Defining future shoreline positions at Higgins Beach is more difficult than the previous task states because of the historical fluctuation of shoreline recession rates and the stabilized nature of about 70% of the beach's length.
Two scenarios are offered: one where shoreline recession takes place into the future assuming no shoreline development; and, a second which assumes future shoreline recession with existing development remaining.
Over the next 25 to 50 years, we should expect that the presently developed section of the beach will be smaller in area than it is today. This judgment is based on the knowledge that one large structure and a fronting seawall were removed as a result of the 1978 storms, and the tenuous nature of several existing dwelling structures. This will be further elaborated on in Section 3.6. Just how many seawalls and structures and their locations will not be replaced after future damage cannot be determined.
Figure 9 illustrates future shoreline positions assuming the exclusion of past development. Future shoreline positions are presented for a minimum recessional rate, exhibited in the past to be about .36 m/yr (1.2 ft/yr), in 25 and 50 years, and a maximum average rate of 1.6 m/yr (5.8 ft/yr) exhibited in the past in 25 and 50 years.

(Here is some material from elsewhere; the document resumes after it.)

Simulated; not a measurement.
{"material": "amorphous Ti₀.₈Sc₀.₂O₁.₆₃N₀.₁₈ on Si₃Ge", "family": "amorphous insulators on silicon, germanium and other cubic channels", "design": {"channel": "Si3Ge", "host": "Ti", "guest": "Sc", "share": 0.2, "nitrogen": 0.1}, "what": "one periodic stack of amorphous Ti₀.₈Sc₀.₂O₁.₆₃N₀.₁₈ and Si₃Ge(001), with two interfaces", "formula": "Sc9Ti35Ge24N9O86Si64", "method": "A stack is periodic, with two abrupt interfaces on Si₃Ge(001), and has no native oxide, interlayer, hydrogen or fixed charge. The insulator has just enough extra anions to take the electrons of the faces' cut bonds. The channel is an unstrained, ordered cell of eight atoms, and not a random alloy. The insulator was melted and quenched between the faces by the learned potential PET-MAD, with every mass set to 25 u, under restraints that keep the channel whole, its back bonds free of anions, the anions apart and the film unpolarised. Then r²SCAN relaxed it for up to about eight steps at one k-point, with the channel's inner planes held, and lined up the two sides by the potentials at their atoms. The insulator's edges are medians over 6 cells of the glass alone, which PET-MAD quenched and r²SCAN relaxed. They are from PBE0 with 1/ε∞ of exact exchange, in one snapshot of PET-MAD's zero-point and 300 K vibrations. The channel's edges are HSE06's at r²SCAN's lattice, with the valence edge raised as spin–orbit coupling raises r²SCAN's. The code is our DFT code, but for the channel's lattice and spin–orbit shift and the glass's ε∞, which are VASP's.", "check_against_measurements": {"summary": "This method failed its check, against internal photoemission from one group on 12 channels and photoemission from seven groups on silicon. Between channels, a change in the insulator's conduction edge over the channel's valence edge was 0.68 eV off (root mean square), where 0.5 was allowed and predicting no change gives 0.70. A change of insulator was 0.69 eV off for electrons, against 0.64, and 0.87 for holes, against 0.92. Without silica, both were about twice as far off as predicting no change. Against internal photoemission, the conduction edges of insulators other than silica lay 0.5 eV too low on silicon, on average, and 0.5 eV too high on germanium. Barriers for holes were 0.7 eV too high on average, and Al₂O₃'s and HfO₂'s on silicon 0.9 to 2.3 eV too high. Nine of the alloy channels weren't compared, SiGe among them. The channel's gap, which the barrier for electrons subtracts, is unchecked, as are the density, the permittivity and the bonds.", "properties": {}}, "caveats": ["The potential feels no long-range field, and it sets where the ions near the interface end up, and so the interface's dipole. Melting eight pairs again in r²SCAN moved their mean barriers by up to 0.7 eV, and the standard errors leave that out.", "A stack has a gap if r²SCAN gives it over 0.3 eV at its one k-point. The others are averaged in, and the mean is unsound if they are the majority.", "By our own rule, a cell is partly crystallised if its cations' strongest Bragg peak is over half a perfect crystal's. Glassy ones have 0.15 to 0.4 of it, and some lie between.", "The hybrid's gaps of these glasses can miss those of real films by about 2 eV either way. Silica's is 9.9 eV against a measured 8.9 (Afanas'ev and Stesmans, 2000)."], "against_photoemission": "This very pair wasn't compared. In the check's TiO₂ on Si, the barrier for holes is 1.13 eV above one group's measured value. Nitrogen moves the valence edge, and this design may miss by another amount.", "this_stack": {"electron_barrier_ev": null, "hole_barrier_ev": null, "r2scan_gap_at_one_k_point_ev": 0.066}, "mean_of_all_stacks": {"electron_barrier_ev": null, "hole_barrier_ev": null, "percent_with_a_gap": 30.0}, "partly_crystallised": false, "strongest_bragg_peak_of_the_cations":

If we removed the frontal row of cottages, the present shoreline would almost immediately adjust to the change by migrating back about 20 meters. In 50 years, assuming the minimum recessional rate expected, the shore would migrate landward another 20 meters, accompanied by an extension of the spit into the Spurwink River. The natural shoreline at that time would be just behind Kent Street.
In 50 years, assuming the maximum average recessional rate of 1.6 m/yr, the shoreline will migrate back to the very landward edge of Bayview street, a total landward shift of about 80 meters from its present position. After such a period, the Spurwink River inlet probably would have migrated further to the west than its present position, and the rear of the barrier spit would be attached to the granite-based island now behind the marsh.

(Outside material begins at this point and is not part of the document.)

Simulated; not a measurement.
{"title": "Selective deposition: HfCp(OMe)₃ [(cyclopentadienyl)trimethoxohafnium] on a layer of the inhibitor SiMe₃(NMe₂) [(dimethylamino)trimethylsilane] on amorphous SiO₂ with 4.1 OH per nm²", "layer": {"each_molecule_binds_by": "SiMe₃(NMe₂) + H* → SiC₃H₉* + C₂H₇N", "molecules_in_the_full_cell": 4, "molecules_per_nm2": 2.8, "note": "The layer is taken as given here, whether or not it would form and last at a process's temperature."}, "notation": "A star marks what is bound to the surface, and an inhibitor's group is written as its formula in square brackets.", "series": [{"series": "Selective deposition: HfCp(OMe)₃ [(cyclopentadienyl)trimethoxohafnium] on a layer of SiMe₃(NMe₂) [(dimethylamino)trimethylsilane] on each surface", "what_changes": "the surface"}, {"series": "Selective deposition: each precursor on a layer of SiMe₃(NMe₂) [(dimethylamino)trimethylsilane] on amorphous SiO₂ with 4.1 OH per nm²", "what_changes": "the precursor"}, {"series": "Selective deposition: HfCp(OMe)₃ [(cyclopentadienyl)trimethoxohafnium] on a layer of each inhibitor on amorphous SiO₂ with 4.1 OH per nm²", "what_changes": "the inhibitor"}], "method": {"slab": "The slab was cut from a glass that the learned potential PET-MAD-S 1.6 quenched from the melt, and that r²SCAN+rVV10 relaxed to zero stress. Its lower part is held, and the cut bonds there are capped with H or OH. That potential chose which silanols to condense, and annealed the top, and r²SCAN+rVV10 then chose among several forms. Learned potentials proposed the layer's packing. For this record DFT relaxed all but the 34 held atoms of the slab's 149 (Si₃₃C₁₂H₄₄O₆₀), in a periodic cell of 12.05 by 12.04 Å at 91° (1.45 nm²) that is 32.5 Å high. Those atoms and that height are the full layer's.", "dft": "Plane-wave PAW DFT, with a cutoff of 540 eV (around which the plane waves fade out), the Γ point alone, Gaussian smearing of 0.01 eV and a dipole correction. Each gas is one molecule in a box, at the same cutoff. Structures were converged on r²SCAN+rVV10's own forces, to 0.05 eV/Å, or at worst 0.1, unless a doubt says otherwise, by our optimiser, in which a learned potential only chooses the next point. Each energy is then a single point with a search for lower electronic states, magnetic ones included. The values in HSE06-D3(BJ), optB88-vdW, rev-vdW-DF2 and ωB97M-V are such single points on r²SCAN+rVV10's structures, and not those methods' own minima or saddles.", "search": "The structures were proposed by the potential PET-MAD (PET-MAD-S 1.6, learned from r²SCAN without spin), with D3(BJ) added. For binding, the whole precursor was dropped on the layer from up to 32 starts, and the lowest were briefly annealed with the layer. A reaction's own start counts as bound too, unless the potential's way in to it has a hump that would hinder it. A lower start behind such a hump is noted, or listed as a reaction if it binds by over 1.8 eV. Each search's energies count from the lowest, in DFT, of a few forms of the layer alone, among them any lower one that it had itself made. These reactions were searched, unless a note says otherwise: the sort that is fastest on the clean face and up to two others, at the roomiest places that the layer leaves, and the likeliest of a few sorts of attack on the inhibitor. For each, the precursor was lowered into the layer from up to 32 starts, held with its bonds half made, and annealed. The lowest structures were climbed to saddles, or scanned along those bonds. Where the top was low, the precursor was also drawn back out by stages, to look for a higher point on its way in. DFT then converged the best path's top and its products, but didn't follow the path between them. A saddle has a negative curvature in DFT along the reacting bonds, and may have soft unstable motions besides. Where none was reached, the top is a structure that springs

Figure 10 illustrates a 25- and 50- year scenario assuming existing development remains and that the present rate of recession continues for those time frames.
The end result of this scenario would be the creation of a beach cul-de-sac at the ends of Pearl and Ashton Streets, and a recession to the Kent Street Extension on the spit end, accompanied by a westward shift of the present inlet.
Future shoreline positions, however, do not indicate the changes which will occur on the intertidal beach. Observations of beach profiles on the beach today indicate that, if shoreline recession continues into the future, the upper beach surface will lower. The lowering of the beach surface will take place by the normal transfer of beach sand from the west to the east during periods of prevailing winds and by a transfer of sand offshore during northeast storms.
Presently, for many days of the year, the high tide line exists at the base or up on the lower portions of those seawalls which protrude the farthest toward the ocean seaward of Kent Street. In 25 years, it will be safe to assume that these walls will be the waters edge for much of the tidal cycle in all but the summer months when normal beach accretion occurs seasonally.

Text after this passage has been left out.